**EXERCISE PROMPT**.
Answer these questions from the forum thread on subclassing string below.
1. Who started the discussion, and on what date?
2. Which method of str is said to be called before __init__?
3. In the version with the extra attribute, which method ignores 'othervalue' and which one uses it?

**TEXT**.

My Experiences Subclassing String

Discussion in 'Python' started by Fuzzyman, Jun 7, 2004.

  1. Fuzzyman

    Fuzzyman Guest

    I recently went through a bit of a headache trying to subclass
    string.... This is because the string is immutable and uses the
    mysterious __new__ method rather than __init__ to 'create' a string.
    To those who are new to subclassign the built in types, my experiences
    might prove helpful. Hopefully not too many innacuracies :)

    I've just spent ages trying to subclass string.... and I'm very proud
    to say I finally managed it !

    The trouble is that the string type (str) is immutable - which means
    that new instances are created using the mysterious __new__ method
    rather than __init__ !! :) You still following me.... ?

    SO :

    class newstring(str):
    def __init__(self, value, othervalue):
    str.__init__(self, value)
    self.othervalue = othervalue

    astring = newstring('hello', 'othervalue')

    fails miserably. This is because the __new__ method of the str is
    called *before* the __init__ value.... and it says it's been given too
    many values. What the __new__ method does is actually return the new
    instance - for a string the __init__ method is just a dummy.

    The bit I couldn't get (and I didn't have access to a python manual at
    the time) - if the __new__ method is responsible for returning the new
    instance of the string, surely it wouldn't have a reference to self;
    since the 'self' wouldn't be created until after __new__ has been
    called......

    Actually thats wrong - so, a simple string type might look something
    like this :

    class newstring(str):
    def __new__(self, value):
    return str.__new__(self, value)
    def __init__(self, value):
    pass

    See how the __new__ method returns the instance and the __init__ is
    just a dummy.
    If we want to add the extra attribute we can do this :


    class newstring(str):
    def __new__(self, value, othervalue):
    return str.__new__(self, value)
    def __init__(self, value, othervalue):
    self.othervalue = othervalue

    The order of creation is that the __new__ method is called which
    returns the object *then* __init__ is called. Although the __new__
    method receives the 'othervalue' it is ignored - and __init__ uses it.

**GIVEN RECORDS**.
First-principles data

- SnMg2S3 (Immm), (010) slab, 8.2 Å film: SevenNet-l3i5 (machine-learned potential) specific surface energy 0.20 J/m^2
- ordered Mg0.75Zn0.25Se (P-43m): PBE bulk elastic modulus 48 GPa
- MoWSTe3 (C2/m): rVV10 volume per atom 24.6 Å³ per atom
- NbTiN2 (P3m1): PET-MAD-S 1.6 (machine-learned potential) enthalpy of formation -1.29 eV/atom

First-principles data

Q: What does DFT-r2SCAN give for MoBe8Sn4Si3P16 (#82)?
A: The E_f is -0.30 eV atom⁻¹.

Task: estimate the r2SCAN+U result for Sr12Co6GeSi11O42 (#1).
Answer: maximum local magnetic moment 2.51 Bohr magnetons, μ_0M_s 0.00 T and energy by which FM order is favored over the best competing order -3 meV per magnetic atom

Q: What does DFT-r2SCAN give for Li2CaO2 (#164)?
A: The net spin moment is 0.00 μ_B/atom.

Task: estimate the DFT-r2SCAN result for the (210) surface of Mg3CdSe4 (P-43m).
Answer: specific surface energy 0.74 J m⁻²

First-principles data

Calculations on Ni5ZnAl2 [Cmmm] with LDA (remark: doubtful: it includes the strain energy of another functional's geometry) yield an E_f of -0.50 eV per atom.

With optB88-vdW, we obtain for Ag3Sr [Pnma, no. 62] (remark: doubtful: it includes the strain energy of another functional's geometry) an E_f of -0.27 eV per atom.

With OFR2, we obtain for Cu3V [P4/mmm, no. 123] (remark: doubtful: it includes the strain energy of another functional's geometry) an E_f of 0.06 eV per atom.

Calculations on BeS4Te2Zn5 [P3m1, no. 156] with PET-MAD-S 1.6 (machine-learned potential) yield an E_f of -0.83 eV per atom.

Calculations on S4SiSr2 [P21/m, no. 11] with r²SCAN yield an E_f of -1.83 eV per atom.

Calculations on Re8V [I4/mmm, no. 139] with mBEEF (remark: doubtful: it includes the strain energy of another functional's geometry) yield an E_f of 0.15 eV per atom.

Calculations on C2CrHf4N3 [I4mm, no. 107] with HSE06 (remark: not the ground state; doubtful: it includes the strain energy of another functional's geometry) yield an E_f of -1.23 eV per atom.

With PET-OMAD-S (machine-learned potential), we obtain for ordered Mg0.5Zn0.5Ag [P4/mmm, no. 123] an E_f of -0.16 eV per atom.

With rev-vdW-DF2, we obtain for Br2O2PbSn [P4mm, no. 99] an E_f of -1.16 eV per atom.

Calculations on NpP [P-6m2, no. 187] with r²SCAN yield an E_f of -1.06 eV per atom.

Calculations on Mg6Mo [Fm-3m, no. 225] with PET-OMat-S (machine-learned potential) yield an E_f of 0.23 eV per atom.

Calculations on AsPRb2Si [Ima2, no. 46] with PET-OMAD-S (machine-learned potential) yield an E_f of -0.47 eV per atom.

With revTPSS, we obtain for Ge3SeTe2 [I4/mmm, no. 139] an E_f of -0.13 eV per atom.

Calculations on NaTe3 [C2/m, no. 12] with AM05 (remark: doubtful: it includes the strain energy of another functional's geometry) yield an E_f of -0.31 eV per atom. In experiments on NaTe3 (P-3c1), the formation enthalpy is -210.6 kJ/mol.

With PET-OMat-S (machine-learned potential), we obtain for In6Se3S2 [R-3m] an E_f of -0.42 eV per atom.

Calculations on ScFeAl2 [Cmcm] (spins ferromagnetic) with PBEsol yield an E_f of -0.39 eV per atom.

gas-phase reaction Co(dmap)2 → Co(dmap) + dmap, dmap: 1-dimethylamino-2-propoxo
functional: PBE0-D3(BJ)
length of the Co-O bond to the dissociating ligand before dissociation: 1.820 Å
length of the Co-N bond to the dissociating ligand before dissociation: 1.969 Å
total Wiberg-Mayer bond index to the leaving ligand: 0.87
q$_{Bader}$(leaving ligand) in the reactant: -0.53 e
electronic dissociation energy with fragments kept at their geometries in the reactant: 517 kJ mol⁻¹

First-principles data

potassium gold(III) chloride (#14) was studied in DFT-PBEsol, where its formation energy equals -0.98 eV per atom. Measurements on it find a formation enthalpy of -609 kJ/mol (isoperibol solution calorimetry). Within DFT (r2SCAN), ThK4S4 (#12) is found to have an elastic Debye temperature of 203.1 K.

Computed values

* Hf2Co2Ag (P4/mbm): GGA-PBEsol C33 200.6 GPa, C44 72.63 GPa, VRH Poisson's ratio 0.342, polycrystalline longitudinal sound velocity 4.372 km/s, transverse wave speed c_T in a polycrystalline solid 2.144 km/s, θ_D from elastic constants 287.6 K
* rhombohedral Li3NbS3Se (R3m, #160): GGA-PBEsol C33 15.32 GPa, C44 10.45 GPa, VRH Poisson's ratio 0.268, polycrystalline longitudinal sound velocity 2.997 km/s, transverse wave speed c_T in a polycrystalline solid 1.687 km/s, θ_D from elastic constants 184.6 K
* trigonal NaO9Rb2Ta3 (P-3m1, #164), fixed K2NaTa3O9 cell: GGA-PBEsol C33 352.2 GPa, C44 160.0 GPa, VRH Poisson's ratio 0.252, polycrystalline longitudinal sound velocity 7.139 km/s, transverse wave speed c_T in a polycrystalline solid 4.109 km/s, θ_D from elastic constants 584.2 K
* rhombohedral Co2NiSc4Zn (R-3m, #166): HSE C33 195.4 GPa, C44 50.18 GPa, VRH Poisson's ratio 0.295, polycrystalline longitudinal sound velocity 5.776 km/s, transverse wave speed c_T in a polycrystalline solid 3.115 km/s, θ_D from elastic constants 411.2 K
* tetragonal HfHgZr4 (P4/mmm, #123), fixed HfZr4Zn cell: r²SCAN C33 129.6 GPa, C44 67.95 GPa, VRH Poisson's ratio 0.389, polycrystalline longitudinal sound velocity 3.928 km/s, transverse wave speed c_T in a polycrystalline solid 1.673 km/s, θ_D from elastic constants 202.1 K
* hexagonal ordered Y2In0.5Ga0.5N (P-6m2, #187): HSE C33 177.1 GPa, C44 60.52 GPa, VRH Poisson's ratio 0.235, polycrystalline longitudinal sound velocity 5.490 km/s, transverse wave speed c_T in a polycrystalline solid 3.231 km/s, θ_D from elastic constants 389.9 K
* rhombohedral Al3Ir3Si (R-3m, #166): r²SCAN C33 356.7 GPa, C44 78.51 GPa, VRH Poisson's ratio 0.321, polycrystalline longitudinal sound velocity 5.450 km/s, transverse wave speed c_T in a polycrystalline solid 2.798 km/s, θ_D from elastic constants 381.3 K
* tetragonal CuK5O2Pt (P4/mmm, #123): GGA-PBEsol C33 71.89 GPa, C44 7.72 GPa, VRH Poisson's ratio 0.273, polycrystalline longitudinal sound velocity 3.522 km/s, transverse wave speed c_T in a polycrystalline solid 1.969 km/s, θ_D from elastic constants 214.2 K
* hexagonal COV2 (P63/mmc, #194): GGA-PBEsol C33 455.0 GPa, C44 95.06 GPa, VRH Poisson's ratio 0.314, polycrystalline longitudinal sound velocity 8.429 km/s, transverse wave speed c_T in a polycrystalline solid 4.389 km/s, θ_D from elastic constants 703.8 K
* tetragonal As4Nb2Si4TaW (I4mm, #107), fixed TaWNb2Si4P4 cell: GGA-PBEsol C33 452.8 GPa, C44 131.0 GPa, VRH Poisson's ratio 0.254, polycrystalline longitudinal sound velocity 6.763 km/s, transverse wave speed c_T in a polycrystalline solid 3.885 km/s, θ_D from elastic constants 525.4 K
* tetragonal ordered Cd0.25Mg0.75Se (I-42m, #121): GGA-PBEsol C33 60.15 GPa, C44 22.05 GPa, VRH Poisson's ratio 0.360, polycrystalline longitudinal sound velocity 4.200 km/s, transverse wave speed c_T in a polycrystalline solid 1.962 km/s, θ_D from elastic constants 220.2 K
* trigonal STaTe3Zr (P3m1, #156): r2SCAN+rVV10 C33 38.95 GPa, C44 14.44 GPa, VRH Poisson's ratio 0.224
DFT results

A free-standing 1.78 nm thick (110) film of Mo in Im-3m (8 atomic layers, with 7.1 N atoms/nm² adsorbed in an ordered layer on the top face) was studied in RPBE on rescaled r²SCAN geometries (remark: not checked against measurements), where its adsorption energy per N atom relative to ½ N₂ (negative = bound, no ZPE) equals -1.23 eV.
Within r2SCAN meta-GGA, a freestanding 1.71 nm (0001) film of hexagonal ruthenium in P6₃/mmc, no. 194 (slab of 8 atomic layers, ordered N adlayer (7.9 atoms/nm²) on the top surface) (remark: not checked against measurements) is found to have an adsorption energy per N atom relative to ½ N₂ (negative = bound, no ZPE) of -0.67 eV.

crystal & space group & system & method & remark & result \\
\hline
YSb$_{5}$O$_{12}$ & R$\bar{3}$m & calculated at 300 K & r²SCAN & - & lattice thermal conductivity within one 100 nm grain (a) 1.3 W/(m K); lattice thermal conductivity within one 100 nm grain (b) 1.3 W/(m K); lattice thermal conductivity within one 100 nm grain (c) 0.93 W/(m K) \\
LaSiP$_{3}$ & P2$_{1}$/c & - & r²SCAN & without LO-TO splitting & highest zone-center phonon 536 cm-1 \\
La$_{3}$PtGa$_{5}$O$_{14}$ & P321 & electrons & r2SCAN+SOC & The electrons are so heavy that they may hop rather than move in bands, which the calculation assumes & Seebeck coefficient at 300 K (doping 1e+18 per cm³) -716 μV/K; Seebeck coefficient at 300 K (doping 1e+19 per cm³) -517 μV/K; Seebeck coefficient at 300 K (doping 1e+20 per cm³) -319 μV/K; Seebeck coefficient at 300 K (doping 1e+21 per cm³) -124 μV/K \\
Mg3MnS4 & P2/c & at 600 K & r²SCAN & - & lattice thermal conductivity (a) 2.9 W/(m K); lattice thermal conductivity (b) 2.9 W/(m K); lattice thermal conductivity (c) 2.9 W/(m K) \\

Compound & Symmetry & Case & Theory & Result \\
\hline
KRh2B2 & I4/mmm & - & GGA-PBEsol & square-wire resistivity ρ (w = 8 nm, T = 300 K) 22.5 μΩ·cm \\
rhombohedral barium carbodiimide & - & - & HSE06 hybrid DFT & calculated bandgap 3.3 eV \\
ordered CsTe0.5S1.5 & No. 14 & - & r2SCAN+rVV10 & net magnetization 0.0 μ_B/atom \\
Na2TiTeO6 & R3 & - & HSE06 hybrid DFT & mean atomic volume 12 A^3/atom \\
CsGaSbBr7 & Cm & - & r2SCAN+rVV10 & net magnetization 0.0 μ_B/atom \\
Sr2CuZn2P3 & P63/mmc & - & r2SCAN meta-GGA & net magnetization 0.0 μ_B/atom \\
PdTa2S6 & C2/m & - & r2SCAN+rVV10 & formation enthalpy -1.0 eV per atom \\
TaSe2Br2 & C2/m & start: r²SCAN & GW (G0W0 from r2SCAN) & calculated bandgap 1.7 eV \\
AlCMg2 & No. 164 & - & r2SCAN+rVV10 & mean atomic volume 16 A^3/atom \\
Sr6CaH12Br2 & P-6 & - & r2SCAN meta-GGA & net magnetization 0.0 μ_B/atom \\
spinel zinc rhodate & - & temperature: 300 & Boltzmann equation in PET-MAD, on a structure that the potential relaxed and DFT didn't & wave-like tunneling fraction of κ_L at 300 K from the Boltzmann transport equation with a machine learning potential 1 %; four-phonon scattering fraction for heat-carrying phonons at 300 K (BTE, MLIP) 7 %; Λ_50 at 300 K (phonon BTE, MLIP) 146.9 nm \\
B3O6Sb & No. 5 & - & HSE06 hybrid DFT & calculated bandgap 5.2 eV \\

Crystal, Space group, System, expt., Functional, Result
Au2Ag2In, C2/m, -, -, SevenNet-l3i5 (machine-learned potential), shear modulus (Hill average) 8.01 GPa; Young's modulus (Hill average) 23.40 GPa; Poisson's ratio (Hill average) 0.460; longitudinal speed of sound in a polycrystal 2.904 km/s; transverse speed of sound in a polycrystal 0.793 km/s; elastic Debye temperature 101.2 K
Cd4SSe2Te, Cm, -, -, r2SCAN meta-GGA, formation energy -0.72 eV/atom
GeCdSn2SbAs3, Cm, -, -, r²SCAN+rVV10, density of states within about 0.2 eV of the Fermi level 0.212 states/eV per atom
Mo3Ni2 intermetallic, C2/m, at the lattice parameters of Fe3Ni2, -, DFT (PBEsol), mean distance to the nearest neighbour 2.338 Å; mean distance from the Mo site to its 14 nearest neighbours 2.611 Å
Hf2InN (hafnium indium nitride), R3m, -, -, r2SCAN meta-GGA, volume 16.8 Å³/atom
Ba3In2O6 (barium indium oxide), I4/mmm, -, volume = 17.33 Å³/atom (diffraction), MS1, volume 17.6 Å³/atom
PdNi8 intermetallic, I4/mmm, -, -, DFT (PBEsol), transverse speed of sound in a polycrystal 3.210 km/s; elastic Debye temperature 481.7 K
Cu2MnGeS2Te2, Fmm2, -, -, HISS, net magnetic moment 0.62 μB/atom
Ba2SrCaAu intermetallic, P4/mmm, -, -, PET-OMat-S (machine-learned potential), volume 49.9 Å³/atom
In2GaF5, I4mm, +1% uniaxial strain along [110], -, GW (G0W0 from r²SCAN), calculated smallest direct gap 4.982 eV
Sc3ZnC, Pm-3m, -, -, HSE06 hybrid DFT, lowest optical phonon at the zone centre (negative if imaginary) 115.4 cm⁻¹
HfNi2Si2, I4/mmm, -, -, r²SCAN+rVV10, density of states within about 0.2 eV of the Fermi level 0.497 states/eV per atom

Computed values

crystal & space group & case & functional & total energy per atom referenced to zero strain [meV atom⁻¹] & average of the two in-plane principal stresses (tension taken as positive) [GPa] \\
\hline
HfO2 (hafnia) & Pca21 & -3.6% (001) biaxial strain & PET-OMAD-S (machine-learned potential) & 45.38 & -19.38 \\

crystal & symmetry & system & functional & remark & result & experimental value \\
\hline
(100) NbAu4 surface & #87 & film 9.6 angstroms in thickness & MS-PBEl & - & mean density of states in a window of roughly ±0.2 eV centred on EF 0.613 states/eV per atom & - \\
BaTi2Nb2O6 & #65 & nitrogen at the oxygen position (6-fold site), site fraction 1/18 & HSE06 hybrid DFT & doubtful: it includes the strain energy of another functional's geometry & substitutional energy 3.28 eV & - \\
Al2InSi3C3N3 & #157 & - & SCAN+rVV10 & - & formation energy from the elements -0.75 eV per atom & - \\
Ti5WRu4 & P4/mmm & (101) surface, 9.0 Å film & HSE06 hybrid DFT & - & calculated electronic band gap 0.00 eV & - \\
Zr4FeCu3 & P4/mmm & (110) surface, 6.8 Å film & HSE06 hybrid DFT & doubtful & WF 3.76 eV & - \\
Nb2W2S7Te & #1 & - & DFT-LDA & - & mean density of states in a window of roughly ±0.4 eV centred on EF 0.490 states/eV per atom & - \\
Cr5MnSi2 & #115 & - & HSE06 hybrid DFT & - & mean density of states in a window of roughly ±0.4 eV centred on EF 0.484 states/eV per atom & - \\
Pt7Cu & Fm-3m & Mg substituting for Cu, 1 in 4 & PET-OMat-S (machine-learned potential) & - & substitutional energy -2.08 eV & - \\
(001) Ti2AlO5 surface & #63 & film 9.7 angstroms in thickness & optPBE-vdW & - & WF 3.60 eV & - \\
Y5Ir2Sb & #69 & neutral antimony monovacancy, 32 atoms per supercell, pure elements as reference & HSE06 hybrid DFT & doubtful: it includes the strain energy of another functional's geometry & formation energy E_f 3.29 eV & - \\
Ba2PbB6O12 & #148 & neutral lead antisite on the barium site, 42 atoms per supercell, pure elements as reference & HSE06 hybrid DFT & - & formation energy E_f 4.79 eV & - \\
WP4 & #15 & tellurium at the phosphorus position (next to 2 P and 2 W), site fraction 1/24 & mBEEF & doubtful: it includes the strain energy of another functional's geometry & substitutional energy 2.34 eV & - \\
L12 AgCu3 & - & - & MACE-MPA-0 (machine-learned potential) & - & longitudinal sound speed in the polycrystalline material 4.364 km s⁻¹; isotropic aggregate VS 2.152 km s⁻¹; Debye temperature from elastic wave velocities 301.6 K & - \\
Cr4Al & I4/m & - & HSE03 & - & calculated electronic band gap 0.00 eV & - \\
(100) KLiZnTe2 surface & #119 & film 8.7 angstroms in thickness & r2SCAN meta-GGA & - & EA 3.04 eV & - \\
(100) YSc2N3 surface & #129 & film 9.8 angstroms in thickness & HSE06 hybrid DFT & - & calculated electronic band gap 1.37 eV & - \\
KMg2Zn2Bi3 & R-3m & - & HSE06 hybrid DFT & - & calculated electronic band gap 0.16 eV & - \\
Sr2RuH6 & #225 & - & WC & - & atomic volume 11.9 A^3/atom & volume = 12.19 Å³/atom (diffraction) \\
LaRhSi2 & #15 & yttrium at the lanthanum position, site fraction 1/8 & DFT (PBEsol) & - & mean density of states in a window of roughly ±0.4 eV centred on EF 0.539 states/eV per atom & - \\
Sr2Cu2ZrSe5 & C2/m & neutral Se interstitial, 30-atom cell, from the pure elements & optB88-vdW & doubtful: it includes the strain energy of another functional's geometry & formation energy E_f 1.55 eV & - \\
(110) Ti2Pt2GaSb surface & #122 & film 6.4 angstroms in thickness & DFT (PBEsol) & - & WF 4.29 eV & - \\
ordered NbAs0.5P0.5 & #1 & molybdenum at the niobium position (site 1 of 4), site fraction 1/12 & r²SCAN+rVV10 & - & calculated occupied-unoccupied gap 0.000 eV & - \\
(110) Nb4VMn5 surface & #123 & film 4.2 angstroms in thickness & WC & doubtful & mean density of states in a window of roughly ±0.2 eV centred on EF 1.224 states/eV per atom; DOS spin polarization near EF -29.52 %; largest on-site spin moment 2.220 Bohr magnetons & - \\
(001) CrRh2Te4 surface & #12 & film 11.8 angstroms in thickness & DFT (PBEsol) & - & mean density of states in a window of roughly ±0.2 eV centred on EF 0.783 states/eV per atom; DOS spin polarization near EF 3.73 %; largest on-site spin moment 2.632 Bohr magnetons & - \\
Computed values

BiSbS3 [C2/m, no. 12] was studied in PBE+D3(BJ), where its unit cell dimension a equals 18.35 Å, its b-axis lattice constant equals 3.946 Å, its lattice parameter c equals 6.851 Å, its density ρ equals 5.759 g/cm³, its mean nearest-neighbour (NN) spacing equals 2.710 Å and its β angle of the conventional unit cell equals 97.09 deg.
Within DFT-PBEsol, a neutral Ti monovacancy (VTi) (next to 3 C) in Ti4In2CN [P-3m1, no. 164] (supercell size: 32 atoms, reference: pure elements) is found to have a formation energy of 5.16 eV.
A neutral Ga monovacancy (VGa) (next to 4 Sb) in Ga2AlAsSb2 [Imm2, no. 44] (30-atom simulation cell) was studied in DFT-PBE, where its avg. 1NN radial relaxation around the defect (+ outward, − inward) equals -0.377 Å and its largest host-atom relaxation distance equals 0.392 Å.
Within DFT-r2SCAN, α-quartz SiO2 [P3221] is found to have a calculated min. direct gap of 6.876 eV. Measurements on SiO2 (P42/mnm) find an optical gap of 8.75 eV (single crystal, 290 K, optical absorption threshold).
Within DFT-HSE06, the rock-salt PbSe (110) surface [Fm-3m, no. 225] (thickness t = 17.6 Å) is found to have a calculated min. direct gap of 1.354 eV. Experimentally, bulk PbSe (rocksalt, Fm-3m) has a smallest direct gap of 0.29 eV (300 K).
Within DFT-PBE, Pb substituting for Sb (PbSb) in marcasite-type NiSb2 (1/16 substitution) is found to have a unit cell dimension a of 5.229 Å, a b-axis lattice constant of 6.418 Å, a lattice parameter c of 3.887 Å, an average distance from the dopant site to its 4 nearest neighbors of 2.779 Å and an atomic volume change ΔΩ/Ω_0 of 0.675 %.
Within DFT-r2SCAN, the TiCoNi2Al2 (010) surface [Amm2, no. 38] (thickness t = 4.0 Å) is found to have an average DOS within approximately ±0.2 eV of the Fermi level of 0.689 states/eV per atom.
Zr2TaSi9C12 [P31m, no. 157] was studied in SevenNet-l3i5 (machine-learned potential), where its compression modulus equals 187 GPa.
the Cu2Sb-type Fe2As (100) surface (thickness t = 5.5 Å) was studied in r²SCAN+rVV10, where its vacuum work function equals 4.73 eV.
Within DFT-PBE, the monoclinic CoGe (110) surface (thickness t = 3.6 Å) is found to have a γ_surf of 1.40 J m⁻².
An ultrathin sheet of MgI2 was studied in HSE06+D3(BJ), where its calculated widest gap in the density of states around E_F equals 4.630 eV and its calculated occupied-unoccupied gap equals 4.630 eV.
An ultrathin sheet of ZrSnS2TeSe was studied in DFT-PBEsol, where its mean nearest-neighbour (NN) spacing equals 2.609 Å, its vertical height h between the lowest and highest atoms equals 3.375 Å, its unit cell dimension a equals 7.456 Å, its b-axis lattice constant equals 7.525 Å, its average distance from Se to its 3 nearest neighbors equals 2.718 Å and its average distance from Te to its 3 nearest neighbors equals 2.949 Å.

**EXERCISE OUTPUT**.
1. Fuzzyman started the discussion on Jun 7, 2004.
2. The __new__ method is said to be called before __init__.
3. The __new__ method ignores 'othervalue', and the __init__ method uses it.